The move, which is detrimental to both America's growth and global economic recovery, also runs counter to the mutually-beneficial and win-win nature of China-U.S. relations.

In recent years, Chinese investment in the United States has been growing rapidly, creating a situation where everyone wins as these investments inject vitality into the U.S. market, expand local employment and boosts tax revenues.

Security reviews of investments in sensitive sectors are the legitimate rights of all countries, but that power should not be used as a tool to implement protectionism. A Chinese company acquiring a foreign business is a normal market practice, which should be treated objectively and fairly.

Analysts said the decision was made partly out of consideration for winning over voters in the 2018 midterm election. As a matter of fact, however, such a move is penny wise and pound foolish.

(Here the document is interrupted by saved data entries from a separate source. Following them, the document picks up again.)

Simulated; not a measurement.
{"formula": "Ba3CaSi2", "space_group": "Ibam", "property": "point defect", "of": {"defect": "La on Ca's site"}, "method": {"name": "r²SCAN supercell at one k-point, searched from several starting structures in PBEsol, corrected for its size, and set against HSE06's band edges", "program": "VASP 6.6.1, with our DFT code for the band edges and the permittivity, and pydefect 0.10.1 for the correction"}, "notes": ["Only the nearest neighbours are listed, so longer bonds may be left out."], "caution": "Some of these results are doubtful; see the notes after them.", "structure": {"cell": {"a": 7.693, "b": 16.066, "c": 7.276}, "sites": [["Ba", "4a", 0, 0, 0.25], ["Ba", "8j", 0.204, 0.313, 0], ["Ca", "4b", 0.5, 0, 0.25], ["Si", "8j", 0.2225, 0.6131, 0]], "relaxed_in": "r²SCAN", "starting_structure": "a calculated one from the Alexandria database"}, "values": {"host_band_gap_eV": 0.34, "stable_charges": [1, 0], "further_charges_may_be_stable": true, "transition_levels": [{"charges": "+1/0", "above_valence_band_eV": 0.34, "below_conduction_band_eV": 0.0, "kind": "shallow donor"}], "formation_energy_with_fermi_level_at_valence_band_top_eV": {"+1": -0.27, "0": 0.07}, "formation_energy_with_fermi_level_in_mid_gap_eV": -0.1, "growth_for_these_energies": {"favours_the_defect": "most", "chemical_potentials_from_elements_at_0_K_eV": {"La": -0.4, "Ca": -0.26}, "in_equilibrium_with": ["the phases into which the crystal would decompose, in its place", "elemental Ba", "solid Ba₂Si from the Materials Project", "solid BaCaSi from the Materials Project", "solid CaLa₂Si₂ (structure by analogy)"]}}, "ground_state": {"method": "r²SCAN", "program": "our DFT code", "energy_above_hull_meV_per_atom": 44, "magnetic_order": "none"}, "notes_on_the_results": {"notes": ["Charges from +1 to −1 were calculated, in a supercell of 48 atoms whose images lie 10.6 Å apart. There, at one mean-value k-point, away from Γ, VASP relaxed eleven defect structures with PBEsol, and then, with r²SCAN, the best at each charge that the defect held. A relaxation stops, often at its first step in the second functional, once it is predicted to gain under 4 meV more in the first or 8 meV in the second, and that gain is counted. One that runs out of steps may have up to 50 meV left. The size correction (after Kumagai and Oba) uses a static permittivity of 21 to 63 by axis, from our DFT code's perturbation theory with r²SCAN. That functional gives this crystal a direct gap of only 0.15 eV, so the permittivity is a rough one, from a coarse k-mesh that avoids the points of high symmetry.", "Aligned by the mean electrostatic potential, HSE06's valence-band top lies 0.18 eV below r²SCAN's, and its conduction-band bottom 0.03 eV above r²SCAN's, whose gap is 0.13 eV with the supercell's settings. Unless it is said below, a deep level stays put while those edges move, so its depth changes by that edge's shift.", "The level (+1/0) is shallow: no deeper state of its electron was found by a search that began in PBEsol, and a hydrogen-like model with a calculated band mass of 0.19 free-electron masses binds it by under 0.01 eV.", "At a charge of +1, it has 4 Si at 3.05 Å and 2 Ca at 3.68 Å, where Ca had 4 Si at 3.09 Å and 2 Ca at 3.64 Å.", "These energies put the crystal 44 meV per atom above its competing phases of other formulas, so it is taken as level with them, which narrows the chemical potentials' range or fixes them.", "Where La has a partly filled d or f shell, its levels are less sure, since r²SCAN misplaces such a shell. At a charge of −1 the extra electrons spread widely from each of the search's usual starting structures that settled in PBEsol, whose conduction band lies too low. So four distorted starting structures were relaxed again at a k-point where that band lies 0.16 eV higher. None gave a settled structure with those electrons localised in the gap. A DX centre isn't ruled out.", "With the Fermi level at the valence-band top, the formation energy is 1.35 eV at a charge of −1. By these runs that charge is never stable, and in a larger cell the defect may not keep it.", "With the Fermi level less than 0.27 eV above the valence-band top its energy is below zero, so it would form until it had pushed the Fermi level back.", "The remaining notes are on the crystal's structure and ground state.", "In r²SCAN, a gap as narrow as this crystal's is often half the real one, or less."], "on_the_method": {"known_error": "Twenty donors' levels were 0.15 eV from measured ones on average, but the seven deeper than 0.1 eV were 0.4 off and the worst 1.4; formation energies were 0.5 eV off for Schottky and Frenkel pairs, nearly all in halides, and a like calculation of neutral oxygen vacancies was 0.8 eV off."}}, "run_times": {"this_property": ["Our DFT code, r²SCAN single point, 2 runs (12 atoms): 5 s (24 k-points) and 9 s (96 k-points) on 4 vCPUs (AMD EPYC).", "Our DFT code, HSE06 single point with band energies, 3 runs (12 atoms, 32 k-points): from 2.4 min to 3.3 min (both of those: bands at 4 k-points) on 16 vCPUs, summing to 8.3 min.", "Our DFT code, r²SCAN single point with band energies (12 atoms, 48 k-points, bands at 4 k-points): 17 s on 4 vCPUs (Intel Xeon).", "Our DFT code, r²SCAN DFPT permittivity and Born charges with their ground state (12 atoms, 16 k-points): 2.3 min on 16 vCPUs (AMD EPYC).", "Our DFT code, r²SCAN DFPT Γ-point phonons with their ground state (12 atoms, 16 k-points): 9.3 min on 16 vCPUs (Intel Xeon).", "pydefect, finite-size charge corrections, 13 runs: 2 to 4 s each on 4 vCPUs (AMD EPYC), summing to 29 s.", "Its runs, timed or not, include those on the perfect crystal, and any on an element, but not those behind its hull of competing phases."]}}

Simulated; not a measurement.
{"series": "On InF₃(01-12), a reagent hands one CH₃ to one In atom, and leaves with one of the surface's halogen atoms", "what_changes": "the reagent", "about": "These values are gathered from the members' own records, and the series may have further members that aren't given here. A pair of members is compared in the methods that have both. The methods disagree on it if two put it in opposite orders, each by more than any stated margin, and it's otherwise too close to tell if one is within that margin. Signs are counted likewise. A percentage is null where the mean size is within the margin. Agreement between methods doesn't show that they're right.", "quantities": [{"quantity": "the barrier from the lowest earlier minimum on the surface to the saddle, in eV", "methods_and_checks": ["A model of a step in thermal atomic layer etching. Materials and reagents are varied systematically, so this pair needn't be a known or workable etch. A star marks what is bound to the surface. Each gas is the one written molecule, though some would condense or form dimers, as those of Al and Ga do strongly. Plane-wave PAW DFT on slabs in the DFT code, with no zero-point terms. A learned potential proposed the structures, r²SCAN+rVV10 converged them, and any other method is a single point on those. This sort missed our check against the temperatures at which chlorosilanes begin to exchange Cl for F on fluoride powders, which tests only an order. Over 14 cases, the path's highest point over the free reagent in r²SCAN+rVV10 put 16 of 22 like pairs (73%) in the measured order, where the mark was 75% and chance gives 50%. No other reagent or sort of surface was tested. Si(CH₃)₄, which doesn't react, lay above SiCl₄ on 5 of the 5 fluorides that have both values, where the mark 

0.75, 0.2488, 0.0815], ["Si", 0.5045, 0.4986, 0.0826], ["Si", 0.7506, 0.7497, 0.0812], ["Si", 0.1312, 0.3736, 0.0382], ["Si", 0.3628, 0.1165, 0.0449], ["Si", 0.1206, 0.8673, 0.0396], ["Si", 0.3777, 0.6213, 0.0431], ["Si", 0.6289, 0.3772, 0.0398], ["Si", 0.8762, 0.133, 0.0381], ["Si", 0.6316, 0.8819, 0.0396], ["Si", 0.8622, 0.6218, 0.0378], ["Si", 0.9844, 0.2767, 0.9961], ["Si", 0.2697, 0.9695, 0.0008], ["Si", 0.9661, 0.7727, 0.9984], ["Si", 0.2824, 0.4778, 0.9993], ["Si", 0.4761, 0.2553, 0.0084], ["Si", 0.772, 0.9919, 0.9959], ["Si", 0.4796, 0.7709, 0.0055], ["Si", 0.7592, 0.438, 0.9845], ["O", 0.9818, 0.2054, 0.8355], ["O", 0.3215, 0.6997, 0.4626], ["O", 0.1815, 0.286, 0.7783], ["O", 0.5351, 0.6938, 0.968], ["Si", 0.2366, 0.0651, 0.5483], ["Hf", 0.662, 0.1966, 0.922], ["Hf", 0.372, 0.3089, 0.7615], ["Si", 0.7329, 0.992, 0.5577], ["O", 0.5641, 0.2224, 0.6223], ["O", 0.1724, 0.1731, 0.5221], ["O", 0.0328, 0.2738, 0.4719], ["Si", 0.587, 0.5288, 0.7796], ["O", 0.9687, 0.4976, 0.4585], ["O", 0.4037, 0.6185, 0.6857], ["O", 0.7982, 0.9037, 0.7845], ["O", 0.1348, 0.6253, 0.4296], ["Si", 0.4539, 0.5449, 0.6451], ["Hf", 0.1551, 0.8772, 0.8587], ["O", 0.2885, 0.9548, 0.5198], ["O", 0.243, 0.7809, 0.8997], ["O", 0.1877, 0.0699, 0.855], ["O", 0.4813, 0.6409, 0.6081], ["O", 0.8584, 0.5734, 0.7004], ["O", 0.7449, 0.7799, 0.936], ["O", 0.984, 0.8576, 0.7331], ["Si", 0.1236, 0.0642, 0.6291], ["O", 0.0202, 0.2135, 0.953], ["O", 0.3847, 0.3641, 0.9789], ["O", 0.1443, 0.0145, 0.583], ["O", 0.0454, 0.5723, 0.7901], ["Hf", 0.1295, 0.1169, 0.9182], ["O", 0.2701, 0.249, 0.453], ["O", 0.0321, 0.9423, 0.8088], ["O", 0.9231, 0.3811, 0.7481], ["O", 0.4972, 0.6342, 0.7598], ["O", 0.9436, 0.0871, 0.7572], ["O", 0.2237, 0.6382, 0.5307], ["O", 0.1224, 0.1142, 0.4123], ["O", 0.5081, 0.2936, 0.9014], ["O", 0.0014, 0.7602, 0.4974], ["O", 0.524, 0.3989, 0.7703], ["O", 0.0295, 0.962, 0.9033], ["Hf", 0.871, 0.8731, 0.4887], ["O", 0.5965, 0.2425, 0.5218], ["O", 0.0885, 0.5192, 0.8829], ["O", 0.5785, 0.4701, 0.6554], ["O", 0.8735, 0.6694, 0.6197], ["Si", 0.6502, 0.6684, 0.9388], ["O", 0.4883, 0.1792, 0.964], ["O", 0.4753, 0.713, 0.527], ["O", 0.772, 0.2172, 0.8767], ["O", 0.6717, 0.5985, 0.5589], ["O", 0.5842, 0.9991, 0.5586], ["Si", 0.7173, 0.2059, 0.4973], ["O", 0.8878, 0.8977, 0.9842], ["O", 0.6104, 0.0213, 0.8191], ["O", 0.7309, 0.3522, 0.7115], ["Hf", 0.9021, 0.7316, 0.673], ["O", 0.8545, 0.3392, 0.4213], ["O", 0.2337, 0.5473, 0.9598], ["O", 0.2175, 0.0277, 0.9594], ["O", 0.1741, 0.2027, 0.6328], ["O", 0.4585, 0.9291, 0.7655], ["Si", 0.8124, 0.4683, 0.7305], ["O", 0.4581, 0.488, 0.5458], ["O", 0.8074, 0.6654, 0.8624], ["O", 0.98, 0.0625, 0.6398], ["Si", 0.1726, 0.279, 0.4887], ["Hf", 0.8245, 0.5409, 0.5833], ["Hf", 0.1038, 0.1229, 0.8039], ["O", 0.7925, 0.8656, 0.5436], ["Hf", 0.5197, 0.1648, 0.5696], ["O", 0.3587, 0.2715, 0.7053], ["O", 0.9527, 0.9891, 0.4515], ["O", 0.8225, 0.8988, 0.6654], ["Hf", 0.2471, 0.3353, 0.6638], ["O", 0.7926, 0.9324, 0.8639], ["O", 0.7786, 0.0817, 0.5184], ["Si", 0.8362, 0.0344, 0.6462], ["O", 0.6214, 0.616, 0.4226], ["O", 0.7765, 0.0453, 0.6009], ["O", 0.906, 0.4043, 0.9875], ["O", 0.7196, 0.0488, 0.9539], ["O", 0.8129, 0.3241, 0.4993], ["O", 0.7814, 0.1477, 0.6744], ["O", 0.2171, 0.9764, 0.7551], ["O", 0.2827, 0.8365, 0.8169], ["Si", 0.8446, 0.2712, 0.8381], ["Hf", 0.0696, 0.5977, 0.5066], ["O", 0.1893, 0.9767, 0.6627], ["O", 0.3475, 0.8752, 0.4248], ["Si", 0.9356, 0.9398, 0.7708],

While Chinese firms were accused of costing U.S. jobs during the 2016 presidential campaign, the reality is quite different: Chinese enterprises are opening new factories and hiring people in America.

Chinese-owned firms now employ more than 140,000 Americans nationwide, nine times as many as in 2009, according to the report by the National Committee on U.S.-China Relations and Rhodium Group.

Chinese investment brings fresh impetus to the U.S. economy and helps promote the local manufacturing industry and create more job opportunities, which conforms to voters' expectations. Therefore, imposing restrictions on Chinese investment is not in line with the interests of the U.S. people and unconducive to its economic growth.

As the world's two largest economies, China and the United States shoulder important responsibility to promote global economic development. It is a short-sighted move to take protectionist measures amid sluggish global growth.

Healthy economic and trade ties serve as ballast and engine for China-U.S. relations. Since the Mar-a-Lago summit between Trump and Chinese President Xi Jinping, the 100-day Action plan for economic cooperation between the two countries has achieved tangible results.

While China continues to expand its imports from America, the United States should also take substantial steps on such issues as easing restriction on high-technology exports to civilian end-users in China.

Chinese investment is not "Trojan Horse" with hidden purposes. As far as the China-U.S. economic and trade relations are concerned, strengthened communication and dialogue are not only in the interests of both sides, but also benefit the global economy.

As for this issue, it is in the interests of the United States itself to focus on the bigger picture and have a long-term vision, instead of being preoccupied by immediate interests.

With President Trump set to pay a visit to China later this year, the two countries need to strengthen dialogue and communication, promote cooperation and exchanges in various fields and properly handle issues of common concerns. Only then can China and the United States push forward the world's most important bilateral relationship.